# [Problem description]
In the records below, find the line holding "PbGeS<sub>2</sub> (P2<sub>1</sub>/m, monoclinic)" and the line holding "volume: 15 Å3/atom". Set down both, with every line between them, exactly.

# [Supplied records]

- Opening Delimiter -

Simulation summary

rhombohedral CaMnF₆ (R-3, #148), +0.5% biaxial strain in the (0001) plane; SevenNet-l3i5 (machine-learned potential) (remark: without LO-TO splitting); highest zone-center phonon frequency 594 cm⁻¹
orthorhombic SrCaPd₂O₆ (Amm2, #38); DFT-LDA; formation energy -1.88 eV per atom
trigonal HfV₂C₂N (P3m1, #156); PET-OMat-S (machine-learned potential); lowest optical phonon at the zone centre (negative if imaginary) 114.8 cm⁻¹
cubic Sc₂RuIr (Fm-3m, #225), on the lattice of Sc2RuCo; TPSS; calculated band gap 0.00 eV
orthorhombic PdCu₃ (Pmm2, #25); rMS-RPBEl; density of states within about 0.2 eV of the Fermi level 0.325 states/eV per atom; mean Fermi velocity 7.036 10⁵ m/s
MgGd3O (Pm-3m); MACE-MPA-0 (machine-learned potential) (remark: not the ground state); lowest optical phonon at the zone centre (negative if imaginary) 83.31 cm⁻¹
LaTiAs2 (R-3m); GGA-PBEsol; formation energy -1.16 eV per atom
chalcopyrite CuBSe₂; HSE06 hybrid DFT; volume 17.0 Å³ per atom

antifluorite Mg2Ge (Fm-3m)
functional: HSE06
calculated electronic band gap: 0.5 eV
measured: band gap = 0.55 eV (cubic)

SiTe (Cmc21), (010) surface
functional: r2SCAN
remark: on (010), nearest to Te
CH<sub>4</sub> dissociation barrier starting from the gas-phase molecule at the r2SCAN level: 3.682 eV
TS energy for CH<sub>4</sub> bond scission calculated with the r2SCAN meta-GGA: 3.68 eV

ZrOsAs (F-43m, cubic)
functional: r2SCAN
calculated electronic band gap: 0.0 eV
measured: ZrOsAs (phase not stated): band gap = 0 eV (a metal, no gap)

MgO (Fm-3m)
functional: r2SCAN
volume: 9 Å3/atom
measured: volume = 9.34 Å³/atom (300 K, diffraction)

Ti<sub>2</sub>Pt<sub>3</sub> (0 1 0) surface (Cmcm, orthorhombic)
functional: r2SCAN
work function: 4.6 eV

ZrCuGe<sub>2</sub> (1 0 2) surface (P4/nmm, tetragonal)
functional: r2SCAN
surface formation energy: 1.5 J m-2

Mg<sub>7</sub>Zn<sub>56</sub>SnO<sub>64</sub> (Cm, monoclinic)
functional: r2SCAN
D<sub>calc</sub>: 5.42 g/cc
formation energy with respect to competing phases: 22 meV per atom
cohesive energy: 3.94 eV per atom

Hf<sub>5</sub>TiN<sub>5</sub> (0 1 0) surface (C2/m, monoclinic)
functional: RPBE
hydrogen adsorption energy calculated with the RPBE functional: -0.44 eV
OH adsorption energy (RPBE): -1.588 eV
RPBE adsorption energy of H relative to that of OH: 1.15 eV

Hf<sub>2</sub>Pd<sub>2</sub>In (2 1 1) surface (P4/mbm, tetragonal)
functional: r2SCAN
surface formation energy: 1.7 J m-2

Sr6TaO8 (Fm-3m)
functional: r2SCAN
volume: 18 Å3/atom

Tl2WO4 (P-3m1)
functional: HSE06
calculated electronic band gap: 4.4 eV

YTa2N4 (Cmcm)
functional: r2SCAN
magnetization M: 0.0 μB/atom

wurtzite CdTe (P63mc), Si on Te's site
functional: r2SCAN+rVV10, against HSE06's band edges
E<sub>C</sub> − E<sub>D</sub>: 1.30 eV
acceptor ionization energy: 0.60 eV
deepest defect level measured from the nearest band edge: 0.60 eV

ordered Ga<sub>0.75</sub>Al<sub>0.25</sub>N (Pm, monoclinic), start: r²SCAN
functional: G₀W₀@r2SCAN
min. E<sub>g</sub>^dir (G0W0, r2SCAN start): 4.12 eV
E<sub>g</sub>,dir − E<sub>g</sub> (G0W0 on r2SCAN): 0.00 eV
measured: Ga0.75Al0.25N (alloy, P63mc): band gap = 3.95 eV (film, 106 nm, 300 K, spectroscopic ellipsometry)

PbGeS<sub>2</sub> (P2<sub>1</sub>/m, monoclinic)
functional: G₀W₀@r2SCAN
calculated G₀W₀ gap: 1.67 eV

Cu<sub>16</sub>ZnFe<sub>7</sub>Sn<sub>8</sub>Se<sub>32</sub> (I-42m, tetragonal)
functional: r2SCAN
heat of formation: -0.4 eV per atom

Sr<sub>5</sub>Au<sub>2</sub>O<sub>8</sub> (I4/mmm, tetragonal)
functional: r2SCAN+rVV10
volume: 15 Å3/atom
measured: Sr5Au2O8 (F222): volume = 14.97 Å³/atom (diffraction)

LaCuS<sub>2</sub> (P2<sub>1</sub>/c, monoclinic)
functional: the study of doping limits (r2SCAN, against HSE06's band edges)
E<sub>pin</sub>(p-type) − E<sub>VBM</sub>: 0.15 eV
n-type pinning energy below the CBM: 1.096 eV

Ni<sub>19</sub>Ge<sub>12</sub> (C2, monoclinic)
functional: r2SCAN
D<sub>calc</sub>: 8.63 g/cc
formation energy with respect to competing phases: 1 meV per atom
cohesive energy: 4.62 eV per atom
electronic DOS g(E<sub>F</sub>): 0.57 per eV per atom

MgMnTi2O6 (R3), (11-20) surface
functional: HSE06, as a correction to r2SCAN+U+rVV10
remark: a learned potential puts a cut that couldn't be used 0.30 J/m² lower
HSE06 ionisation potential (IP): 6.73 eV
hybrid-functional (HSE06) electron affinity at the most stable facet: 3.21 eV

SrMn<sub>4</sub>O<sub>8</sub> (P2<sub>1</sub>/c, monoclinic)
functional: r2SCAN
compression modulus: 89 GPa

MnCo<sub>4</sub>Ge<sub>6</sub> (I-42m, tetragonal)
functional: r2SCAN
heat of formation: -0.1 eV per atom

CaPd4Ge2 (P42/mnm), (100) surface
functional: r2SCAN
surface formation energy: 1.3 J m-2

MoCoP (1 1 2) surface (Pnma, orthorhombic)
functional: r2SCAN
work function: 4.6 eV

- Closing Delimiter -

# [Written solution]
PbGeS<sub>2</sub> (P2<sub>1</sub>/m, monoclinic)
functional: G₀W₀@r2SCAN
calculated G₀W₀ gap: 1.67 eV

Cu<sub>16</sub>ZnFe<sub>7</sub>Sn<sub>8</sub>Se<sub>32</sub> (I-42m, tetragonal)
functional: r2SCAN
heat of formation: -0.4 eV per atom

Sr<sub>5</sub>Au<sub>2</sub>O<sub>8</sub> (I4/mmm, tetragonal)
functional: r2SCAN+rVV10
volume: 15 Å3/atom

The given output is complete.